While the original NeRF paper traces rays through the world, we leverage the physically-grounded thin lens model where each pixel on the image sensor observes a cone of light through the lens. By leveraging prior work (Mip-NeRF) that predicts a color (r, g, b) and density values for each section (conical frustum) of this cone, we apply similar concepts for our formulation.
We sketch out the cones that are formed for each pixel of the image sensor. Each cone is divided into smaller conical frustums approximated as 3D spherical Gaussians. The mean and variance of each gaussian are computed and encoded using an integrated positional encoding mechanism. An MLP uses this encoded input to predict color and density. The color for each pixel is the transmittance for the cone of light that each pixel sees.
Experiments on Small Scene Dataset
1. Single Stack Training
We train the network for a single focal stack as shown in red in the table above. The focus point ranges from the closest tip of the Lego Bulldozer to the furthest tip. The visualization of the training focal stack is shown in the image in the top right.
Rendering All-In-Focus (AIF) Image
We render an All-In-Focus image and compare it to the corresponding ground-truth image as shown in the animation above. Closely observing the rendered image showcases blurry artifacts near the center of the image. This indicates that the network does not infer the depth of that region correctly hence producing artifacts. This can be overcome by providing training images with more than one aperture value as shown in the following sub-section.
We evaluate our network on focus points in between the training focus points. The training focal points are shown in red while the evaluation focus points are shown in yellow in the table above. The sweep of the entire focus range is shown in the GIF above. We observe a smooth sweep of the images indicating that the network learns a consistent depth representation of the scene.

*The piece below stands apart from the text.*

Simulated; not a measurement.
{"material": "amorphous SiO₂/largely crystalline HfO₂ with an oxide layer of 75% Pb and 25% Th", "family": "dipole layers between amorphous silica and largely crystalline hafnia", "design": {"dopant": "Pb", "codopant": "Th", "share": 25}, "added_cations_1e14_per_cm2": {"Pb": 5.44, "Th": 1.81}, "method": "Learned potentials made this structure. NEP89 quenched the two films, and PET-MAD relaxed them, and then, with every mass set to 25 u, melted the middle of the stack at 5000 K, held it at 3200 K for 4.5 ps, cooled it to 1400 K in 9 ps and then to 100 K, and relaxed it. r²SCAN at 500 eV (PAW, Γ point, dipole correction) then relaxed it for up to 12 steps, towards 0.12 eV/Å. Atoms tagged 0 stayed where the potentials put them, and those tagged 2 moved as one body. The undoped stacks' and crystalline oxides' values were calculated beforehand in the DFT code, with the same PAW files. A threshold shift is the vacuum step of a blank, which is the same stack with a layer of HfO₂, less this stack's.", "check_against_measurements": "This method missed its check: for six elements, differences between mean shifts were 0.32 V off, where 0.25 was allowed and predicting no change gives 0.44. That supports a large change's direction, and not its size. The other quantities are unchecked. No measured shift was compared for Pb. No measured shift was compared for Th.", "limits": "There is no silicon channel, gate metal or fixed charge, and the layer was put at the interface by hand. The potentials have no explicit long-range electrostatics. PET-MAD's energies favour large dipoles more than r²SCAN's do, so it probably exaggerates differences between layers. The slab's free faces can set its gap. The melt's height is fixed by an assumed volume for each oxide, which the added thickness mostly repeats.", "note": "This is one small glass. Its step scatters from glass to glass by 0.6 to 1.2 V, depending on the layer, so only the mean of many is a prediction. A state's shares are as the DFT code divides it among the atoms, and another division would give other shares.", "zero_of_the_shifts": "The blank only adds HfO₂ to HfO₂, which should shift nothing, yet its vacuum step lies 0.26 ± 0.05 V from that of the stack with no layer, for an unknown cause. So the zero of these shifts is unsure by about that much, and those from the blank were mostly more negative than the measured ones.", "threshold_shift_of_all_cells_V": {"mean": -0.705, "standard_error": 0.078, "cells": 128, "mean_from_the_stack_with_no_layer": -0.44}, "r2SCAN": {"vacuum_step_hafnia_less_silica_eV": -0.843, "slab_gap_eV": 3.527, "highest_filled_state_shares": {"Si": 0.0, "O": 0.87, "Hf": 0.02, "Th": 0.01, "Pb": 0.1}, "lowest_empty_state_shares": {"Si": 0.03, "O": 0.43, "Hf": 0.02, "Th": 0.0, "Pb": 0.52}, "threshold_shift_V": -0.762, "largest_force_left_eV_per_angstrom": 0.316, "dopants": {"Pb": {"effective_coordination_number": 3.05, "oxygen_bond_angstrom": 2.312, "share_of_its_oxygens_on_Si": 0.56, "share_of_its_oxygens_on_Hf": 0.56}, "Th": {"effective_coordination_number": 6.03, "oxygen_bond_angstrom": 2.371, "share_of_its_oxygens_on_Si": 0.21, "share_of_its_oxygens_on_Hf": 0.93}}, "Si_O_Si_bridges": 40, "oxygens_on_one_Si": 16, "O_O_bonds": 0}, "structure_from_the_learned_potentials": {"cell_angstrom": [10.5, 10.5, 30.0], "elements": "Si Si O O Si O O Si O Si Si Si O O O O Si Si O O O O Si O O O O O Si O Si O O O O O Si O Si O Si O O O O O O O O O Si O Si Si Si Si O Si O O O O O Si Si O O O O O O Si O Hf O Hf O O O O O O O O O Hf O Hf Hf O O O O O O Hf Hf O Hf Hf O O O O O O Hf Hf O Hf Hf Hf O O Hf O Hf O O Hf O Hf O O Hf Hf O Hf O O O O O O Hf O O O O Hf O Hf O O O Th O Pb O O Pb Th O O O Pb O O Pb Pb O Pb", "tags": "011000010001101000101101010110100101011010111000000101110001111011010101222121111121211212211212111121122221112122212222222212112221112211221111111111111111111111", "positions_angstrom": [[4.136, 7.156, 6.462], [4.9, 9.543, 16.607], [8.008, 4.043, 11.443], [8.192, 3.64, 8.78], [0.783, 10.255, 6.114], [3.46, 0.611, 9.146], [5.888, 6.121, 8.68], [4.428, 6.551, 16.332], [10.328, 5.417, 8.059], [1.398, 2.364, 6.607], [1.23, 7.497, 6.033], [8.82, 4.666, 12.741], [9.573, 8.065, 12.541], [1.045, 3.868, 6.183], [2.611, 2.791, 10.218], [9.166, 0.664, 8.979], [3.33, 0.616, 7.538], [4.938, 7.411, 9.077], [7.703, 5.522, 13.468], [4.761, 0.127, 6.999], [9.46, 3.532, 13.699], [10.091, 5.524, 12.099], [5.347, 4.935, 7.658], [3.236, 1.126, 14.322], [4.253, 4.158, 8.568], [3.266, 0.674, 11.755], [7.31, 9.97, 7.215], [1.633, 6.233, 9.548], [10.427, 7.059, 11.65], [4.71, 5.647, 6.343], [8.337, 2.963, 10.265], [0.608, 2.029, 7.988], [0.932, 1.259, 5.478], [1.085, 0.656, 10.217], [3.703, 7.352, 8.021], [3.311, 5.079, 11.074], [5.804, 9.42, 7.283], [6.112, 8.205, 12.869], [2.816, 0.045, 13.198], [8.168, 1.87, 6.833], [0.009, 1.521, 9.392], [9.794, 10.191, 6.71], [0.733, 5.069, 15.66], [7.446, 1.686, 10.726], [2.865, 6.384, 16.798], [0.265, 6.257, 5.59], [1.03, 7.616, 7.662], [5.348, 8.243, 6.215], [2.071, 10.156, 7.132], [5.714, 8.797, 8.787], [7.937, 3.423, 7.207], [9.946, 2.664, 10.368], [8.584, 0.428, 7.457], [2.625, 1.183, 10.384], [3.879, 3.836, 10.156], [2.674, 6.521, 10.728], [6.418, 3.913, 7.03], [10.377, 4.962, 6.496], [2.784, 7.264, 5.605], [4.041, 7.416, 10.456], [1.251, 10.22, 13.251], [5.146, 3.225, 10.864], [1.536, 9.006, 19.432], [0.256, 6.779, 8.827], [4.92, 8.426, 13.916], [4.425, 7.066, 14.744], [2.973, 2.084, 6.909], [9.917, 7.369, 10.066], [0.846, 8.879, 5.263], [1.594, 7.164, 11.833], [8.918, 4.305, 6.252], [0.976, 7.556, 19.922], [3.603, 0.395, 24.673], [10.223, 7.393, 23.21], [6.089, 2.143, 22.91], [3.566, 5.556, 20.626], [6.087, 5.642, 22.917], [4.82, 7.365, 21.09], [7.365, 0.57, 20.608], [9.922, 3.776, 21.075], [9.597, 9.315, 18.909], [0.669, 6.425, 18.837], [0.838, 9.141, 22.917], [10.213, 4.218, 18.086], [0.835, 5.644, 22.923], [1.545, 4.839, 17.476], [7.325, 3.257, 16.981], [2.31, 2.144, 24.302], [5.805, 0.329, 19.32], [8.852, 3.892, 24.678], [8.812, 2.148, 22.714], [4.752, 5.72, 19.073], [9.951, 0.36, 21.08], [3.565, 2.15, 22.718], [7.603, 7.303, 20.663], [10.223, 3.893, 23.207], [3.555, 2.389, 20.458], [4.978, 2.257, 19.026], [2.385, 1.338, 16.169], [8.636, 2.206, 20.612], [6.088, 9.142, 22.914], [7.027, 9.134, 19.122], [4.695, 3.927, 21.171], [3.564, 9.141, 22.721], [3.601, 3.892, 24.676], [8.81, 5.642, 22.721], [2.309, 5.642, 24.306], [3.213, 9.349, 20.651], [5.288, 5.225, 16.564], [8.48, 9.191, 20.579], [2.309, 9.141, 24.305], [0.461, 0.314, 19.212], [8.852, 0.396, 24.668], [8.85, 7.393, 24.68], [7.558, 9.141, 24.302], [10.183, 7.59, 20.943], [10.226, 0.393, 23.201], [6.41, 3.892, 24.728], [3.56, 5.642, 22.72], [7.56, 2.144, 24.298], [3.6, 7.392, 24.675], [4.976, 0.394, 23.203], [6.413, 0.395, 24.728], [1.16, 3.891, 24.734], [6.143, 4.238, 18.16], [7.558, 5.642, 24.305], [7.495, 3.666, 19.818], [10.088, 0.066, 14.34], [1.163, 0.394, 24.728], [1.16, 7.395, 24.737], [6.41, 7.393, 24.73], [0.661, 1.794, 15.02], [4.616, 0.449, 21.063], [2.25, 0.76, 20.21], [4.972, 3.892, 23.202], [8.812, 9.139, 22.72], [5.917, 0.068, 17.316], [8.624, 0.181, 13.078], [0.838, 2.145, 22.914], [4.973, 7.391, 23.204], [4.526, 9.177, 19.246], [5.974, 7.401, 19.4], [7.245, 5.95, 18.482], [9.42, 1.681, 18.864], [5.47, 9.43, 15.08], [9.384, 2.64, 16.674], [3.57, 9.095, 13.319], [1.416, 7.37, 14.897], [10.294, 8.858, 15.396], [2.498, 4.033, 19.762], [1.166, 3.708, 13.819], [9.014, 5.495, 19.942], [5.099, 7.901, 17.121], [2.503, 3.176, 16.881], [8.833, 0.643, 15.92], [7.892, 7.534, 14.112], [2.309, 7.227, 20.798], [0.903, 0.845, 17.387], [8.394, 9.19, 16.927], [7.948, 9.811, 11.269], [3.396, 10.113, 16.679], [6.258, 2.504, 12.505]]}, "structure_after_r2SCAN": {"cell_angstrom": [10.5, 10.5, 30.0], "elements": "Si Si O O Si O O Si O Si Si Si O O O O Si Si O O O O Si O O O O O Si O Si O O O O O Si O Si O Si O O O O O O O O O Si O Si Si Si Si O Si O O O O O Si Si O O O O O O Si O Hf O Hf O O O O O O O O O Hf O Hf Hf O O O O O O Hf Hf O Hf Hf O O O O O O Hf Hf O Hf Hf Hf O O Hf O Hf O O Hf O Hf O O Hf Hf O Hf O O O O O O Hf O O O O Hf O Hf O O O Th O Pb O O Pb Th O O O Pb O O Pb Pb O Pb", "tags": "011000010001101000101101010110100101011010111000000101110001111011010101222121111121211212211212111121122221112122212222222212112221112211221111111111111111111111", "positions_angstrom": [[4.136, 7.156, 6.462], [5.291, 10.358, 16.618], [8.083, 4.047, 11.508], [8.192, 3.64, 8.78], [0.783, 10.255, 6.114], [3.46, 0.611, 9.146], [5.888, 6.121, 8.68], [4.794, 7.346, 16.376], [10.328, 5.417, 8.059], [1.398, 2.364, 6.607], [1.23, 7.497, 6.033], [8.856, 4.933, 12.664], [9.868, 8.177, 12.682], [1.045, 3.868, 6.183], [2.543, 2.868, 10.061], [9.166, 0.664, 8.979], [3.33, 0.616, 7.538], [4.938, 7.411, 9.077], [7.734, 5.965, 13.11], [4.761, 0.127, 6.999], [9.57, 4.151, 13.897], [10.133, 5.644, 11.872], [5.347, 4.935, 7.658], [3.751, 1.861, 14.175], [4.253, 4.158, 8.568], [3.169, 0.994, 11.756], [7.31, 9.97, 7.215], [1.632, 6.232, 9.562], [10.532, 7.199, 11.614], [4.71, 5.647, 6.343], [8.351, 2.989, 10.286], [0.608, 2.029, 7.988], [0.932, 1.259, 5.478], [1.077, 0.662, 10.19], [3.703, 7.352, 8.021], [3.327, 5.099, 11.066], [5.804, 9.42, 7.283], [6.822, 8.791, 13.128], [3.284, 0.58, 13.31], [8.168, 1.87, 6.833], [-0.008, 1.53, 9.382], [9.794, 10.191, 6.71], [1.011, 5.57, 15.669], [7.43, 1.747, 10.741], [3.226, 7.122, 16.76], [0.265, 6.257, 5.59], [1.03, 7.616, 7.662], [5.348, 8.243, 6.215], [2.071, 10.156, 7.132], [5.714, 8.797, 8.787], [7.937, 3.423, 7.207], [9.955, 2.682, 10.356], [8.584, 0.428, 7.457], [2.586, 1.276, 10.32], [3.851, 3.85, 10.134], [2.707, 6.542, 10.707], [6.418, 3.913, 7.03], [10.377, 4.962, 6.496], [2.784, 7.264, 5.605], [4.075, 7.428, 10.459], [1.882, 10.5, 13.904], [5.082, 3.203, 10.876], [1.935, 9.933, 19.348], [0.256, 6.779, 8.827], [5.522, 9.133, 14.011], [4.875, 7.841, 14.793], [2.973, 2.084, 6.909], [9.997, 7.533, 10.044], [0.846, 8.879, 5.263], [1.699, 7.26, 11.813], [8.918, 4.305, 6.252], [1.404, 8.488, 19.86], [4.018, 1.37, 24.593], [10.638, 8.368, 23.129], [6.504, 3.118, 22.829], [3.966, 6.524, 20.545], [6.502, 6.617, 22.836], [5.237, 8.306, 21.012], [7.808, 1.56, 20.506], [10.37, 4.734, 20.999], [9.955, 10.257, 18.801], [1.119, 7.324, 18.806], [1.253, 10.116, 22.837], [10.574, 5.142, 18.069], [1.25, 6.618, 22.843], [1.947, 5.606, 17.493], [7.765, 4.207, 16.943], [2.725, 3.119, 24.221], [6.206, 1.289, 19.281], [9.266, 4.867, 24.598], [9.227, 3.123, 22.634], [5.175, 6.645, 19.017], [10.394, 1.311, 20.974], [3.98, 3.125, 22.637], [8.043, 8.26, 20.586], [10.638, 4.868, 23.126], [3.959, 3.351, 20.372], [5.418, 3.24, 18.965], [2.778, 2.098, 16.041], [9.143, 3.14, 20.512], [6.503, 10.117, 22.834], [7.388, 10.092, 19.107], [5.072, 4.896, 21.09], [3.978, 10.116, 22.641], [4.016, 4.867, 24.596], [9.224, 6.617, 22.641], [2.724, 6.616, 24.226], [3.598, 10.323, 20.568], [5.687, 6.035, 16.558], [8.892, 10.158, 20.509], [2.724, 10.116, 24.224], [0.866, 1.219, 19.042], [9.266, 1.37, 24.588], [9.265, 8.368, 24.599], [7.973, 10.116, 24.222], [10.607, 8.552, 20.864], [10.641, 1.368, 23.121], [6.825, 4.866, 24.647], [3.975, 6.617, 22.639], [7.975, 3.119, 24.218], [4.015, 8.367, 24.594], [5.391, 1.368, 23.123], [6.828, 1.37, 24.647], [1.575, 4.866, 24.653], [6.562, 5.107, 18.176], [7.973, 6.616, 24.224], [7.944, 4.582, 19.778], [10.475, 0.783, 14.46], [1.578, 1.369, 24.647], [1.575, 8.37, 24.657], [6.825, 8.368, 24.65], [1.115, 2.542, 14.844], [5.011, 1.434, 20.984], [2.66, 1.729, 20.042], [5.387, 4.867, 23.122], [9.227, 10.114, 22.639], [6.249, 0.97, 17.281], [9.307, 0.712, 12.957], [1.253, 3.12, 22.834], [5.388, 8.366, 23.123], [4.894, 10.15, 19.173], [6.406, 8.314, 19.352], [7.661, 6.862, 18.44], [9.939, 2.651, 18.731], [5.995, 10.192, 15.145], [9.789, 3.616, 16.515], [4.335, 9.838, 13.184], [1.61, 8.24, 14.735], [10.415, 9.489, 15.38], [2.912, 4.995, 19.622], [1.386, 4.485, 13.72], [9.442, 6.439, 19.857], [5.453, 8.721, 17.159], [2.83, 3.863, 16.924], [9.228, 1.505, 15.887], [8.258, 7.577, 14.404], [2.728, 8.201, 20.757], [1.305, 1.448, 17.153], [8.636, 10.059, 16.883], [8.294, 9.964, 11.521], [3.78, 10.867, 16.537], [6.251, 2.599, 12.525]]}, "run_times": ["melt and quench of 2 cells with the learned potential PET-MAD, 64 runs (162 atoms): 2,107 to 6,017 s each on 4 vCPUs (AMD EPYC, Intel Xeon).", "r²SCAN relaxation, 128 runs (162 atoms): 150 to 1,161 s each on 16 vCPUs (AMD EPYC, Intel Xeon).", "HSE06 single point, 4 runs (162 atoms): 513 to 1,019 s each on 16 vCPUs (AMD EPYC, Intel Xeon)."]}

We evaluate our approach on an aperture stack as shown in yellow while the training images are shown in red. The aperture sweep of the rendered images is shown above with the focus plane on the bulldozer blade. Again, we observe a very smooth interpolation of images for the entire aperture sweep showing that the network is able to learn a consistent scene depth representation from a single training focus stack.
2. Multi-Stack Training
We evaluate the effect of training multiple focal stacks on the test set PSNR. The third focal stack (shown in green) is kept as the test set while the red images are part of the training set. We observe that increasing the number of training focus stacks from 1 to 2 improves the test PSNR by a huge margin. A minimal increase in metrics is observed when increasing the number of training stacks from 2 to 4.

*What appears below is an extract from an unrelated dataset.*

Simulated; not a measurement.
{"formula": "NaAlO2", "space_group": "R-3m", "property": "refractive index and optical absorption", "method": {"name": "r²SCAN by independent particles, moved to HSE06's gap, without excitons, local fields, phonons or spin–orbit coupling", "program": "dft", "known_error": "In our tests on 54 crystals with direct gaps over 1.2 eV, it missed the refractive index measured below the gap by 3% on average, while Abbe numbers were about a quarter too high, and absorption near the edge was often only half the measured."}, "notes": ["The onsets share the error of HSE06's gap. In our tests on 19 crystals other than halides to which it gave over 6 eV, HSE06 missed the measured gap, mostly an edge of absorption, by 0.65 eV on average, and was usually too narrow.", "The remaining notes are on the crystal's structure and ground state.", "The measured crystal that matches it was made under high pressure, and may be only metastable at normal pressure.", "A real form can lie above another if it is made at high pressure or temperature. DFT can also misrank two forms, as r²SCAN puts rutile above anatase, and hcp Co above bcc.", "The gap in r²SCAN is typically 20 to 30% too narrow, by our tests."], "values": {"refractive_index_at_long_wavelengths": 1.64, "electronic_permittivity": 2.69, "refractive_index_at_589_nm": 1.65, "refractive_index_at_589_nm_by_polarisation": {"across c": 1.66, "along c": 1.64}, "birefringence_at_long_wavelengths": 0.016, "birefringence_at_589_nm": 0.016, "abbe_number": 74, "onset_of_direct_absorption_at_1_per_μm_eV": 6.87, "onset_above_band_gap_eV": 0.01, "onset_of_direct_absorption_at_10_per_μm_eV": 7.29, "direct_absorption_at_589_nm_per_μm": 0, "efficiency_of_an_ideal_solar_cell_0.5_μm_thick_by_direct_absorption_percent": 0.0}, "measured": ["Measured on NaAlO2 (Pna21): refractive index 1.566 (at 589 nm)."], "structure": {"cell": {"a": 2.865, "c": 15.842}, "sites": [["Na", "3a", 0, 0, 0], ["Al", "3b", 0, 0, 0.5], ["O", "6c", 0, 0, 0.2298]], "relaxed_in": "r²SCAN", "starting_structure": "a measured one from the Crystallography Open Database"}, "ground_state": {"method": "r²SCAN", "program": "dft", "energy_above_hull_meV_per_atom": 29, "magnetic_order": "none"}, "notes_on_the_results": {"notes": ["Every transition is moved up by 0.95 eV, which makes the least direct gap 6.86 eV, as in HSE06. That is also its band gap.", "The transition across r²SCAN's least direct gap, at Γ, is allowed: its Kane energy 2|p|²/m is 6.96 eV, as a mean over polarisations (10 across c and 0.00 along c). That is summed over the 2 transitions within about 0.03 eV of the lowest.", "Some polarisation reaches 1 per μm at 6.86 eV, and at 7.05 eV all of them do, a spread of 0.18 eV. By axis, it is first reached at 6.86 eV across c and 7.05 eV along c.", "Up to 14 eV, the mean ε₂, smoothed by 0.1 eV, has a peak of 4.4 at 13.6 eV.", "The remaining notes are on the crystal's structure and ground state.", "The crystal lies 29 meV per atom above another structure of this formula, one from the Materials Project in space group Pna2_1."]}, "run_times": {"this_property": ["HSE06 single point with band energies (4 atoms, 196 k-points, bands at 1 k-point): 5 s on 16 vCPUs (AMD EPYC).", "r²SCAN single point with independent-particle optics (4 atoms, 500 k-points, 23 bands, k·p interpolation between the k-points): 13 s on 4 vCPUs (AMD EPYC).", "r²SCAN single point with independent-particle optics (4 atoms, 500 k-points, 1 k-point for the optics, 8 empty bands): 4 s on 4 vCPUs (AMD EPYC).", "Together these used 2.5 vCPU-minutes."]}}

We conclude that a decent performance can be achieved if the number of training images includes varied focus-aperture pairs. Hence a suitable sampling strategy is investigated in the sub-section below.
3. Sampling Strategy
We investigate the effect of randomly sampling the Focus-Aperture grid for generating the training images. The random sampling strategy is shown on the top row, right image. We compare the All-In-Focus image PSNR with that of the single stack and two stack training experiments. We observe that randomly sampling the training images gives very competitive metrics; even better than that of two-stack training. This indicates that providing images from a diverse range of focus-aperture values gives the network the most amount of information that can be exploited to learn a consistent scene-depth representation.
Experiments on Large Scene
We showcase results for rendering an All-In-Focus image (AIF) trained on a varied number of focus stacks for the large scene dataset above. We infer that with an increase in the number of training focus stacks, the image quality improves but still suffers from major blurry artifacts. We conclude that this is caused due to the inability of the network to learn the large range of scene depths from a few ray sample points.

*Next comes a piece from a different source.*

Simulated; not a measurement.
{"formula": "Y8GaGe3Se4", "space_group": "R-3m", "property": "orbital make-up of the electronic states", "method": {"name": "r²SCAN+rVV10, with Löwdin's projections of the states", "program": "our DFT code", "known_error": "In our tests on 61 crystals, our DFT code and VASP agreed within 0.05 eV on a centre and 1 point on a share nine times in ten, but another choice of orbitals often changes a share by 10 to 60% of itself, and typically moves a centre by 0.1 eV, or by 0.3 for an early metal's d and 0.7 for a metal's p."}, "notes": ["Our DFT code projects the states on free atoms' orbitals, made orthogonal by Löwdin's method, and our own script averages over energy, so counts and shares are approximate.", "A shell's centre is the mean energy of the middle 80% of its filled states, over all its element's atoms, and its marks are the means around their 10% and 90% points. Its count includes its share of the bonds, so a formally empty shell has one too.", "Energies are from the Fermi level, and states are counted down to −17 eV. A shell may have gaps between its marks, so its centre is a mean and needn't be a level. Weight in a distant band can pull a mark far out, and the centre too.", "Densities of states are of both spins, and are converged to about 5%, except beside narrow peaks and in dips. Those at the Fermi level are averaged over about 0.1 eV, so beside a steep edge they take in its tail.", "The rest of the states lies in shells that aren't named, such as most elements' outer s, or in no orbital, as between the atoms. Most metals' empty p shells aren't projected on, so their neighbours' counts and shares take in part of that weight.", "The d shell of Y is wide enough to take in part of the neighbours' states, so its weight in the filled states and at the Fermi level can be too high.", "These states are calculated without spin–orbit coupling, which would split Se 4p."], "structure": {"cell": {"a": 8.169, "c": 20.545}, "sites": [["Y", "6c", 0, 0, 0.2551], ["Y", "18h", 0.1656, 0.8344, 0.5861], ["Ga", "3a", 0, 0, 0], ["Ge", "9e", 0.5, 0, 0], ["Se", "3b", 0, 0, 0.5], ["Se", "9d", 0.5, 0, 0.5]], "relaxed_in": "r²SCAN+rVV10", "starting_structure": "a calculated one from the Alexandria database"}, "values": {"filled_shells": {"Y 4d": {"electrons_per_atom": 2.0, "centre_eV": -2.58, "lower_mark_eV": null, "upper_mark_eV": -0.4}, "Ga 4s": {"electrons_per_atom": 1.2, "centre_eV": -5.93, "lower_mark_eV": -6.2, "upper_mark_eV": -4.3}, "Ga 4p": {"electrons_per_atom": 2.4, "centre_eV": -0.99, "lower_mark_eV": -3.1, "upper_mark_eV": -0.2}, "Ge 4s": {"electrons_per_atom": 1.4, "centre_eV": -7.96, "lower_mark_eV": -8.4, "upper_mark_eV": -6.8}, "Ge 4p": {"electrons_per_atom": 3.2, "centre_eV": -1.51, "lower_mark_eV": -2.8, "upper_mark_eV": -0.6}, "Se 4p": {"electrons_per_atom": 4.6, "centre_eV": -4.18, "lower_mark_eV": -5.1, "upper_mark_eV": -3.1}}, "states_at_the_fermi_level_per_eV_per_atom": 0.45, "mean_states_per_eV_per_atom_in_ranges_from_the_fermi_level": {"−1.5 to 0 eV": 0.59, "−0.3 to 0 eV": 0.36, "0 to 0.3 eV": 0.26, "0 to 1.5 eV": 0.28}, "shares_at_the_fermi_level_percent": {"Y 4d": 59, "Ga 4p": 19, "Ge 4p": 17, "Se 4p": 3, "the rest": 2}, "states_at_the_fermi_level_per_eV_per_atom_of_its_element": {"Y 4d": 0.54, "Ga 4s": 0.001, "Ga 4p": 1.35, "Ge 4s": 0.002, "Ge 4p": 0.4, "Se 4p": 0.059}}, "ground_state": {"method": "r²SCAN+rVV10", "program": "our DFT code", "energy_above_hull_meV_per_atom": 62, "magnetic_order": "none"}, "notes_on_the_results": {"notes": ["Part of Y 4d lies far down, among the s bands, which pull its lower mark down to −8.0 eV, so that isn't given as a value.", "Within 1.5 eV of the Fermi level the density of states, per eV and atom and averaged over about 0.1 eV, is highest (0.92) at the lower end of that range. Within 1.5 eV of the Fermi level it is lowest (0.14) at +0.25 eV."]}, "run_times": {"this_property": ["Our DFT code, r²SCAN+rVV10 single point with density of states (16 atoms, 6×6×6 k-mesh, 10×10×10 k-mesh for the density of states): 40 s on 16 vCPUs (AMD EPYC)."]}}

Experiments on Real Dataset
We train our network on a real focus-aperture dataset. The dataset contains 45 focus points and 18 f-stop numbers of which we use two focal stacks as the training set. We render images with a focus point in the center of the scene with varying f-stop numbers i.e. we generate an aperture sweep with the focus at the scene mid-point.
We can observe that the training images (first two rows) are rendered close to ground truth. For the remaining rendered images, the network has to learn to extrapolate. We observe with increasing f-stop numbers, the network generates worse results. This can be attributed to the missing camera calibration parameters in the dataset which leads to incorrect camera modeling.